There are at least two critical variables in KM that require special attention for it to work properly: connectivity and the positivity/negativity ratio. If connectivity is high and the P/N ratio is at least 3:1 (see "Losada line" in Wikipedia), then KM has a better chance to achieve its goals. This is explained at length in "The role of positivity and connectivity in the performance of business teams," American Behavioral Scientist, vol. 46, No. 6, pp.740-765.

Mark Berthelemy

There's a lot of work being done on Concept Maps in the US - these are a slight variation on Topic Maps. Take a look at the IHMC Concept Map software toolkit: http://cmap.ihmc.us/

Even if you don't follow the "rules" of concept mapping - it's a very useful tool.

Carol H Tucker

Topic Maps is another one of those ideas that sound great, and cannot be translated into a small business setting -- too esoteric, too removed from the daily grind.

Alex

> Topic Maps are an extention of the XML paradigm

Rubbish, all and through. Topic Maps has nothing to do with with XML, apart from the XTM *format* which is a separate standard. Topic Maps is a data model that is cleverly designed to fit the 80/20 figure for KM solutions.

As to why it hasn't caught fire, I'm not sure, but I think a combination of an idea too good to be true, lack of good and simple tools, and no power-backers should cover it.
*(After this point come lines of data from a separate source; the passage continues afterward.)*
According to ML-r2SCAN+rVV10, amorphous AgTeSe (atomic ratio Ag:Te:Se = 11:84:5) (remark: a learned potential made the glass) has a formation energy of 0.1 eV/atom.
At the ML-r2SCAN meta-GGA level, Zn5La3Al2As5O5 (110) in Pmm2, #25 shows a surface energy of 0.8 J/m².
According to ML-r2SCAN+rVV10 with HSE06 band edges, InP (110) (F-43m) with an OsSb2 (110) (Pnnm) overlayer has a valence offset (film less substrate) of 0.1 eV.
According to ML-r2SCAN+rVV10, silver cadmium lanthanum sulfide (AgCd2LaS4) in Cm, #8 has a mean linear thermal expansion at 300 K of 7 ppm/K.
According to ML-r2SCAN+rVV10, bilayer PbAs2Te4 (remark: this method failed a lab check) has a work of separation of 0.34 J/m².
According to an ML model of the study of a defect (r2SCAN, against HSE06's band edges), hydrogen at an interstitial site (H_i) in iridium dinitride (IrN2) in P21/c, #14 (remark: further charges may be stable) has a defect's formation energy in mid-gap, under the growth that favours it of 2.8 eV.
According to ML-r2SCAN+rVV10, the interface between Sn (100) and HfSi (111) (FeB type) (remark: this method failed a lab check) has a work of separation of 1.7 J/m².
According to ML-r2SCAN+rVV10 with HSE06 band edges, Li2O (111) (Fm-3m) with an YI3 (0001) (R-3) overlayer has a valence offset (film less substrate) of -1.6 eV.
According to ML-r2SCAN meta-GGA, TaTiCa glass (atomic ratio Ta:Ti:Ca = 43:38:19) (remark: a learned potential made the glass) has a density of 7.9 g/cm³.
According to ML-r2SCAN meta-GGA, AuSn on GaN (10-10) has an interface energy of 1.3 J/m².
At the ML-r2SCAN meta-GGA level, amorphous Si49Zr18C17Ca16 oxide (remark: a learned potential made the glass) shows a static dielectric constant of 8.
According to ML-r2SCAN+rVV10 with HSE06 band edges, RbH (110) (Fm-3m) with a NdAlO3 (11-20) (R-3c) overlayer (remark: 4f levels left out) has a valence offset (film less substrate) of -1.1 eV.
According to ML-r2SCAN meta-GGA, Ag3TeS3 (001) in P21/m, #11 has a surface energy of 0.2 J/m².
According to ML-r2SCAN meta-GGA, Al6C3N2 in R-3m, #166 has an electronic permittivity by r2SCAN of 6.4.
According to ML-r2SCAN meta-GGA, GeN2O6 in Cc, #9 has a static dielectric constant of 5.8.
At the ML-RPBE level, a (11-21)-oriented surface of Co3Rh2Hg3 intermetallic in P-62m, #189 shows an adsorption energy of HCOO by RPBE of -0.9 eV.
At the ML-r2SCAN+rVV10 level, amorphous Ca45Mg28Si27 oxide (remark: a learned potential made the glass) shows a density of 2.9 g/cm³.
At the ML-r2SCAN+rVV10 with HSE06 band edges level, a TaRu (101) (P4/mmm) contact on SrZnO2 (001) (Pnma) (remark: this method failed a lab check) shows an electron barrier of 0.4 eV.
According to ML-r2SCAN meta-GGA, the AuZn–a-HfSiO4 interface (remark: a learned potential made the glass; this method failed a lab check) has an effective work function of 4.3 eV.
According to an ML model of a dielectric-dependent hybrid+SOC, the PbTiO3/KNb0.5Sb0.5O3 heterojunction, strained to AgNbO3 (001) (remark: this method failed a lab check) has a hole barrier from the first layer into the second of 1.5 eV.
According to ML-r2SCAN+rVV10, a (20-1)-oriented surface of lanthanum bismuth oxide (LaBiO2) in C2/m, #12 has a surface energy of 0.7 J/m².
At the ML-HSE06 hybrid DFT level, SrSnNb2O7 in I-4m2 shows a predicted band gap of 1.5 eV.
At the ML-r2SCAN meta-GGA level, a neutral barium-site vacancy (V_Ba) in Ba3Pt8Tl intermetallic in R3m, #160 (Ba-rich regime) shows a formation energy of 2.5 eV.
According to ML-r2SCAN with HSE06 band edges, Li on Cd's site in CsCdP3O9 in Pnma (in the growth that favours it most) (remark: further charges may be stable) has a formation energy with Fermi level in mid gap of -0.1 eV.
According to ML-r2SCAN with HSE06 band edges, AuSn on InGaAs2 (001) (remark: this method failed a lab check) has an electron barrier of 0.0 eV.
At the ML-r2SCAN meta-GGA level, lanthanum rhodium boride (La2RhB10) in Pbam, #55 shows a predicted band gap of 0.0 eV.
According to ML-r2SCAN+rVV10, NaGe3As3 in Pmc21 has a bulk modulus of 30 GPa.
According to ML-r2SCAN meta-GGA, a (011)-oriented surface of lanthanum tantalum oxide (La3TaO7) in Cmcm, #63 (from the bulk band edges) has an ionization energy of 6.0 eV.
At the ML-DD-r2SCANH with spin-orbit coupling level, Sr4PbO6 in R-3c shows a predicted band gap of 4.4 eV.
At the ML-r2SCAN meta-GGA level, amorphous C48Zr52 at 2.694 g/cm³ (remark: a learned potential made the glass) shows a static dielectric constant of 17.
At the ML-r2SCAN meta-GGA level, a dilute Pt solute in yttrium (Y) in P63/mmc, #194 shows a heat of solution from its element of -1.7 eV.
At the ML-r2SCAN+rVV10 level, titanium platinum phosphide (TiPt3P2) in P2/m, #10 shows a predicted band gap of 0.0 eV.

Learned estimates of DFT results (not first-principles results).

CrNbSe5 (P21/m) was studied in ML-r2SCAN+rVV10 (remark: without LO-TO splitting), where its highest Γ-point phonon frequency equals 317 cm⁻¹. F6 Fe1 Hf1 (Immm, #71) was studied in ML-r2SCAN+U (remark: without LO-TO splitting), where its highest Γ-point phonon frequency equals 668 cm⁻¹. Y4Bi3W10N3O36 (P1) was studied in ML-DFT-r2SCAN (remark: without LO-TO splitting), where its highest Γ-point phonon frequency equals 1047 cm⁻¹. Within ML-DFT-r2SCAN, Co4 O17 Ta2 V4 Zn1 (P$\bar{1}$, #2) (remark: without LO-TO splitting) is found to have a highest Γ-point phonon frequency of 781 cm⁻¹. Mn1 O7 Te1 V2 (P$\bar{1}$, #2) was studied in ML-r2SCAN+U (remark: without LO-TO splitting), where its highest Γ-point phonon frequency equals 894 cm⁻¹. Al1 Ge3 Ni9 O18 Y1 (Pnma, #62) was studied in ML-DFT-r2SCAN (remark: without LO-TO splitting), where its highest Γ-point phonon frequency equals 776 cm⁻¹. Ba1 S4 Y2 (Pnma, #62) was studied in ML-DFT-r2SCAN (remark: without LO-TO splitting), where its highest Γ-point phonon frequency equals 335 cm⁻¹. Within ML-DFT-r2SCAN, Rb(HF)(H2PO4) (Pna21) (remark: without LO-TO splitting) is found to have a highest Γ-point phonon frequency of 3005 cm⁻¹. Within ML-r2SCAN+U, CuMnIO6 (P42nm) (remark: without LO-TO splitting) is found to have a highest Γ-point phonon frequency of 716 cm⁻¹. Within ML-r2SCAN+U, Mn1 O8 P1 Sn2 (Cmmm, #65) (remark: without LO-TO splitting) is found to have a highest Γ-point phonon frequency of 862 cm⁻¹. Within ML-PBE0, Ga4MoWO12 (I4cm) (remark: without LO-TO splitting) is found to have a highest Γ-point phonon frequency of 975 cm⁻¹. Within ML-r2SCAN+U, Ga2 La1 O5 (Pmmn, #59) (remark: without LO-TO splitting) is found to have a highest Γ-point phonon frequency of 820 cm⁻¹. Within ML-DFT-r2SCAN, Al1 Cr3 Er4 O4 S8 (P$\bar{1}$, #2) (remark: without LO-TO splitting) is found to have a highest Γ-point phonon frequency of 634 cm⁻¹. Ce3 Ge1 P8 S24 (R32, #155) was studied in ML-r2SCAN+rVV10 (remark: without LO-TO splitting), where its highest Γ-point phonon frequency equals 609 cm⁻¹. Within ML-DFT-r2SCAN, MgInB14 (Imma) (remark: without LO-TO splitting) is found to have a highest Γ-point phonon frequency of 1041 cm⁻¹. Within ML-DFT-r2SCAN, Fe2 Mn1 Ta3 (Cmmm, #65) (remark: without LO-TO splitting) is found to have a highest Γ-point phonon frequency of 297 cm⁻¹. Ca1 Cr1 O6 Ra3 (R$\bar{3}$c, #167) was studied in ML-DFT-r2SCAN (remark: without LO-TO splitting), where its highest Γ-point phonon frequency equals 556 cm⁻¹. Ba2 Hg1 O6 Te1 (R$\bar{3}$, #148) was studied in ML-DFT-HSE06 (remark: without LO-TO splitting), where its highest Γ-point phonon frequency equals 701 cm⁻¹. Within ML-DFT-r2SCAN, Au1 Se1 Sn1 (P2$_1$/m, #11) (remark: without LO-TO splitting) is found to have a highest Γ-point phonon frequency of 163 cm⁻¹. Within ML-r2SCAN+rVV10, Rb12Si2Te3Se11 (R3) (remark: without LO-TO splitting) is found to have a highest Γ-point phonon frequency of 421 cm⁻¹. Al2 Ge5 Mn1 Ni1 Pr1 (P2/m, #10) was studied in ML-DFT-r2SCAN (remark: without LO-TO splitting), where its highest Γ-point phonon frequency equals 331 cm⁻¹. Within ML-DFT-r2SCAN, ordered Sn$_{0.25}$Ge$_{0.5}$Si$_{0.25}$ (P$\bar{4}$m2, #115) (remark: without LO-TO splitting) is found to have a highest Γ-point phonon frequency of 375 cm⁻¹. Within ML-r2SCAN+U, Ca1 Mo3 O13 P3 (P2$_1$/m, #11) (remark: without LO-TO splitting) is found to have a highest Γ-point phonon frequency of 1201 cm⁻¹. Ba3 La1 P4 Sc1 (F222, #22) was studied in ML-DFT-r2SCAN (remark: without LO-TO splitting), where its highest Γ-point phonon frequency equals 335 cm⁻¹. Within ML-DFT-r2SCAN, Ag1 Cr4 Mn1 Se8 (F$\bar{4}$3m, #216) (remark: without LO-TO splitting) is found to have a highest Γ-point phonon frequency of 278 cm⁻¹. Within ML-r2SCAN+U, Ca6Y4Ta3Co7O32 (P-1) (remark: without LO-TO splitting) is found to have a highest Γ-point phonon frequency of 778 cm⁻¹. Ba1 Ni2 S3 (Pm, #6) was studied in ML-DFT-r2SCAN (remark: without LO-TO splitting), where its highest Γ-point phonon frequency equals 395 cm⁻¹. Co1 F6 Pa1 (R$\bar{3}$, #148) was studied in ML-r2SCAN+U (remark: without LO-TO splitting), where its highest Γ-point phonon frequency equals 559 cm⁻¹. I1 O8 Sc2 Y1 (Cmmm, #65) was studied in ML-DFT-r2SCAN (remark: without LO-TO splitting), where its highest Γ-point phonon frequency equals 765 cm⁻¹. Ga2 Mo1 Nb1 O6 (P3$_2$21, #154) was studied in ML-r2SCAN+U (remark: without LO-TO splitting), where its highest Γ-point phonon frequency equals 782 cm⁻¹. Bi1 Th1 Zn1 (F$\bar{4}$3m, #216) was studied in ML-DFT-r2SCAN (remark: without LO-TO splitting), where its highest Γ-point phonon frequency equals 135 cm⁻¹. Within ML-r2SCANh, Cu5 F14 Sr2 (C2/c, #15) (remark: without LO-TO splitting) is found to have a highest Γ-point phonon frequency of 544 cm⁻¹.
CrIrAg in P4/nmm was studied in ML-DFT (r2SCAN), where its cohesive energy per atom with spin-orbit coupling (SOC) equals 4.35 eV/atom.
CaPtO<sub>2</sub> in Imma was studied in ML-DFT (r2SCAN), where its cohesive energy per atom with spin-orbit coupling (SOC) equals 5.10 eV/atom.
Rb<sub>3</sub>GeSb<sub>3</sub> in Cm was studied in ML-r2SCAN+rVV10, where its cohesive energy per atom with spin-orbit coupling (SOC) equals 2.50 eV/atom.
Within ML-DFT (r2SCAN), Sr<sub>2</sub>MnIr<sub>3</sub>Sb<sub>4</sub> in P-4m2 is found to have a cohesive energy per atom with spin-orbit coupling (SOC) of 4.17 eV/atom.
Within ML-DFT (r2SCAN), Mg<sub>2</sub>Ni<sub>2</sub>In<sub>3</sub> in C2/m is found to have a cohesive energy per atom with spin-orbit coupling (SOC) of 2.93 eV/atom.
BVO4 in P213 was studied in ML-DFT (r2SCAN), where its cohesive energy per atom with spin-orbit coupling (SOC) equals 6.19 eV/atom.
Within ML-r2SCAN+rVV10, Cs2Rb2Na3LiTe4 in P-1 is found to have a cohesive energy per atom with spin-orbit coupling (SOC) of 2.61 eV/atom.
Within ML-r2SCAN+rVV10, C<sub>16</sub>H<sub>20</sub>FNO<sub>2</sub> in P-1 is found to have a cohesive energy per atom with spin-orbit coupling (SOC) of 4.77 eV/atom.
Within ML-DFT (r2SCAN), PdNi8Ge2 in C2/m is found to have a cohesive energy per atom with spin-orbit coupling (SOC) of 4.48 eV/atom.
Sr<sub>2</sub>PdAu<sub>3</sub>Sb<sub>4</sub> in P-4m2 was studied in ML-r2SCAN+rVV10, where its cohesive energy per atom with spin-orbit coupling (SOC) equals 3.74 eV/atom.
Within ML-DFT (r2SCAN), VWCoNi in Pmmm is found to have a cohesive energy per atom with spin-orbit coupling (SOC) of 5.39 eV/atom.
Within ML-DFT (r2SCAN), Y<sub>3</sub>Mg<sub>8</sub>Al<sub>7</sub>Ag<sub>2</sub> in R3m is found to have a cohesive energy per atom with spin-orbit coupling (SOC) of 3.02 eV/atom.
HfTi3Mn4 in P4/mmm was studied in ML-DFT (r2SCAN), where its cohesive energy per atom with spin-orbit coupling (SOC) equals 4.19 eV/atom.
Within ML-DFT (r2SCAN), Rb<sub>4</sub>Hg<sub>3</sub>F<sub>10</sub> in I4/mmm is found to have a cohesive energy per atom with spin-orbit coupling (SOC) of 3.04 eV/atom.
Within ML-DFT (r2SCAN), AgHgCl3 in Pm-3m is found to have a cohesive energy per atom with spin-orbit coupling (SOC) of 2.09 eV/atom.
C<sub>12</sub>H<sub>10</sub>CdP<sub>2</sub> in P2<sub>1</sub>/c was studied in ML-r2SCAN+rVV10, where its cohesive energy per atom with spin-orbit coupling (SOC) equals 4.93 eV/atom.
AgMo in P4/nmm was studied in ML-DFT (r2SCAN), where its cohesive energy per atom with spin-orbit coupling (SOC) equals 4.10 eV/atom.
Co<sub>2</sub>MnSe<sub>4</sub> in Fd-3m was studied in ML-DFT (r2SCAN), where its cohesive energy per atom with spin-orbit coupling (SOC) equals 3.70 eV/atom.
AgCsI2 in C2/m was studied in ML-r2SCAN+rVV10, where its cohesive energy per atom with spin-orbit coupling (SOC) equals 2.56 eV/atom.
TaVRe<sub>14</sub> in Cmmm was studied in ML-DFT (r2SCAN), where its cohesive energy per atom with spin-orbit coupling (SOC) equals 7.25 eV/atom.
Within ML-DFT (r2SCAN), N<sub>6</sub>Cu<sub>5</sub>Sn in Cmmm is found to have a cohesive energy per atom with spin-orbit coupling (SOC) of 4.00 eV/atom.
Within ML-DFT (r2SCAN), Ba<sub>3</sub>Pt<sub>7</sub>Mg<sub>2</sub> in R-3m is found to have a cohesive energy per atom with spin-orbit coupling (SOC) of 4.62 eV/atom.
Ru<sub>2</sub>HfIn in I4/mmm was studied in ML-DFT (r2SCAN), where its cohesive energy per atom with spin-orbit coupling (SOC) equals 5.62 eV/atom.
Within ML-DFT (r2SCAN), HfS6Zn6 in Immm is found to have a cohesive energy per atom with spin-orbit coupling (SOC) of 3.37 eV/atom.
Within ML-r2SCAN+rVV10, Na<sub>6</sub>I<sub>5</sub>Br in C2/m is found to have a cohesive energy per atom with spin-orbit coupling (SOC) of 2.66 eV/atom.
ZrTaPd<sub>2</sub>Pt<sub>8</sub> in C2 was studied in ML-DFT (r2SCAN), where its cohesive energy per atom with spin-orbit coupling (SOC) equals 5.85 eV/atom.
La2Pd3Al5 in Ibam was studied in ML-DFT (r2SCAN), where its cohesive energy per atom with spin-orbit coupling (SOC) equals 4.65 eV/atom.
Within ML-DFT (r2SCAN), Hf15ZrNb2Fe18 in Cmmm is found to have a cohesive energy per atom with spin-orbit coupling (SOC) of 5.45 eV/atom.
Within ML-DFT (r2SCAN), SrCa<sub>2</sub>Ga in Pnma is found to have a cohesive energy per atom with spin-orbit coupling (SOC) of 2.45 eV/atom.
Ba<sub>29</sub>Sr<sub>8</sub>In<sub>2</sub>Ag<sub>14</sub> in P-1 was studied in ML-DFT (r2SCAN), where its cohesive energy per atom with spin-orbit coupling (SOC) equals 2.43 eV/atom.
Ba10Ni3Te4Pt in P-1 was studied in ML-r2SCAN+rVV10, where its cohesive energy per atom with spin-orbit coupling (SOC) equals 3.80 eV/atom.
Zr3AlFe16Co8Ru10 in P3m1 was studied in ML-DFT (r2SCAN), where its cohesive energy per atom with spin-orbit coupling (SOC) equals 5.15 eV/atom.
{"compound": "Ir5Co3", "space_group": "Cmmm, No. 65", "method": "ML-DFT (PBEsol)", "resistivity ρ at 300 K [μΩ cm]": 22.6}
{"compound": "In0.1875Ga0.8125As0.6875Sb0.3125/In0.3125Al0.6875As0.875P0.125, strained to In0.875Al0.125As (110)", "method": "ML-HSE06 with spin–orbit coupling", "remark": "this method failed a lab check", "Ec(In0.3125Al0.6875As0.875P0.125) - Ec(In0.1875Ga0.8125As0.6875Sb0.3125) [eV]": 0.52}
{"compound": "non-crystalline GaSbTe (atomic ratio Ga:Sb:Te = 57:11:32)", "method": "ML-DFT (r2SCAN)", "remark": "a learned potential made the glass", "ε(0)": 20.5}
{"compound": "Ta3N2", "space_group": "C2/c, No. 15", "system": "V_{Ta}^× center, Ta-rich conditions", "method": "ML-DFT (r2SCAN)", "ΔEf [eV]": 2.09}
{"compound": "BaMn2O(AsO4)2", "space_group": "C2", "system": "Ba migration by the vacancy mechanism, charge: 2, path: the easiest", "method": "ML-r²SCAN+U on a learned potential's paths", "migration barrier Em [eV]": 1.94}
{"compound": "Pb(111)/IrSi(011)", "method": "ML-r²SCAN+rVV10", "remark": "this method failed a lab check", "work of separation [J m⁻²]": 1.55}
{"compound": "Bi3Pd", "space_group": "Im-3, No. 204", "method": "ML-DFT (r2SCAN)", "shear modulus [GPa]": 20.4}
{"compound": "ordered Si0.75Sn0.25Te0.5Se1.5", "space_group": "P6_3cm, No. 185", "system": "temperature: 300", "method": "ML-DFT (r2SCAN)", "κL (avg., isotopically pure, 300 K, r2SCAN-BTE) [W/(m K)]": 1.75}
{"compound": "Ti4PbBa3O12", "space_group": "Pm, No. 6", "method": "ML-DFT (r2SCAN)", "shear modulus [GPa]": 65}
{"compound": "Pnma TlAgTe(001) on I-42d CuBSe2(101)", "method": "ML-r²SCAN+rVV10 with HSE06 band edges", "Ev(TlAgTe) - Ev(CuBSe2) [eV]": 0.14}
{"compound": "bilayer P3TeI7", "method": "ML-r²SCAN+rVV10", "remark": "this method failed a lab check", "work of separation [J m⁻²]": 0.228}
{"compound": "non-crystalline Si–Li–Y–O (26.4 at.% Si, 6.3 at.% Li, 4.5 at.% Y and 62.8 at.% O)", "method": "ML-r²SCAN+rVV10", "remark": "a learned potential made the glass", "mass per unit volume [g/cc]": 2.67}
{"compound": "GeHfV2N2", "space_group": "P6_3/mmc, No. 194", "method": "ML-DFT (r2SCAN)", "estimated Eg [eV]": 0.00}
{"compound": "Ca8Sb5Br", "space_group": "I-4, No. 82", "system": "(110) surface plane", "method": "ML-r²SCAN+rVV10", "surface formation energy [J m⁻²]": 0.77}
{"compound": "Ti6TaTc2", "space_group": "C2/m", "system": "(100) surface", "method": "an ML model of the study of adsorption in HSE06 (starting from r²SCAN+rVV10's structures)", "H adsorption energy (HSE06) [eV]": -1.15}
{"compound": "Ti5GeSi2", "space_group": "Cmcm", "system": "(010) surface", "method": "ML-RPBE", "carbon adsorption energy calculated with the RPBE functional [eV]": 1.37}
{"compound": "Pm-3n V3Sb(110)/Pm-3m RbCaF3(100) interface", "method": "ML-r²SCAN+rVV10", "remark": "this method failed a lab check", "work of separation [J m⁻²]": 1.21}
{"compound": "PdLa2Si3", "space_group": "P6/mmm, No. 191", "system": "(0001) surface plane", "method": "ML-DFT (r2SCAN)", "surface formation energy [J m⁻²]": 1.55}
{"compound": "SnBa2", "space_group": "Pnma, No. 62", "system": "C_{Sn} center", "method": "ML-r²SCAN with HSE06 band edges", "remark": "further charges may be stable", "trap level Et − Ev (+1/0) [eV]": 0.18}
{"compound": "GaLaTeO6", "space_group": "P2_12_12_1, No. 19", "method": "ML-hybrid DFT (HSE06)", "estimated Eg [eV]": 4.88}
{"compound": "R-3m RbSmSe2(10-14)/R-3 ZnSnF6(01-12)", "method": "ML-r²SCAN+rVV10 with HSE06 band edges", "remark": "4f levels left out", "Ev(RbSmSe2) - Ev(ZnSnF6) [eV]": 5.61}
{"compound": "Al2GaP3", "space_group": "Imm2, No. 44", "system": "V_{Al}^× center, Al-rich conditions", "method": "ML-DFT (r2SCAN)", "ΔEf [eV]": 5.43}
{"compound": "Rb5SrGeSb5P12O48", "space_group": "P2/m, No. 10", "method": "ML-DFT (r2SCAN)", "estimated Eg [eV]": 3.59}
{"compound": "non-crystalline GaGeSiSe (atomic ratio Ga:Ge:Si:Se = 30:21:11:38)", "method": "ML-r²SCAN+D3", "remark": "a learned potential made the glass", "formation energy E_f [eV atom⁻¹]": -0.32}
{"compound": "CoPd2Sn2", "space_group": "Ibam", "system": "(010) surface", "method": "ML-RPBE", "hydrogen adsorption energy calculated with the RPBE functional [eV]": 0.08}
{"compound": "GaIrFe14", "space_group": "Cmmm, No. 65", "system": "(010) surface plane", "method": "ML-DFT (r2SCAN)", "work function φ [eV]": 4.69}
{"compound": "Ag(111)/ML GeS contact", "method": "ML-r²SCAN+rVV10 with HSE06 band edges", "remark": "this method failed a lab check", "n-type Schottky barrier [eV]": 0.90}
{"compound": "12H AlON polytypoid (Al6O3N4)", "space_group": "P6_3/mmc, No. 194", "method": "ML-DFT (r2SCAN)", "high-frequency dielectric constant": 3.73}
{"compound": "AlIr3Zr2", "space_group": "R-3m, No. 166", "method": "ML-r²SCAN, quasi-harmonic to first order", "r2SCAN-calculated average linear thermal expansivity at room temperature [×10⁻⁶ K⁻¹]": 7.8}
{"compound": "ZnAl5Ge9P12", "space_group": "P-1, No. 2", "system": "(12-2) surface plane", "method": "ML-DFT (r2SCAN)", "surface formation energy [J m⁻²]": 0.90}
{"compound": "P-3m1 MgBr2(0001)/Pnma Bi2S3(100) interface", "method": "ML-r²SCAN+rVV10", "remark": "this method failed a lab check", "work of separation [J m⁻²]": 0.18}
{"compound": "Hg2Mn(OH)4Cl2", "space_group": "P4mm", "method": "ML-r²SCAN+rVV10 and HSE06", "static relative permittivity": 8.6}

I have noticed though that it is on the rise in acedemic circles, which may or may not be a good thing.

David Locke

I looked at Topic Maps and said no thanks. When they started talking about logical proofs across ontologies, I said no.

Worse, Topic Maps are an extention of the XML paradigm, which isn't fit for text. Extrinsic organizers like Topic Maps need to be replace by intrinsic ones.

I was hopefull of it in the beginning. I think that people still don't realize that this technology has a long way to go before it becomes a mainstream application. It is too geeky to be useful even to geeks. And, it isn't a geek focused application in the first place, so the fitness between what it does and the complexities of it, keep it out of the market.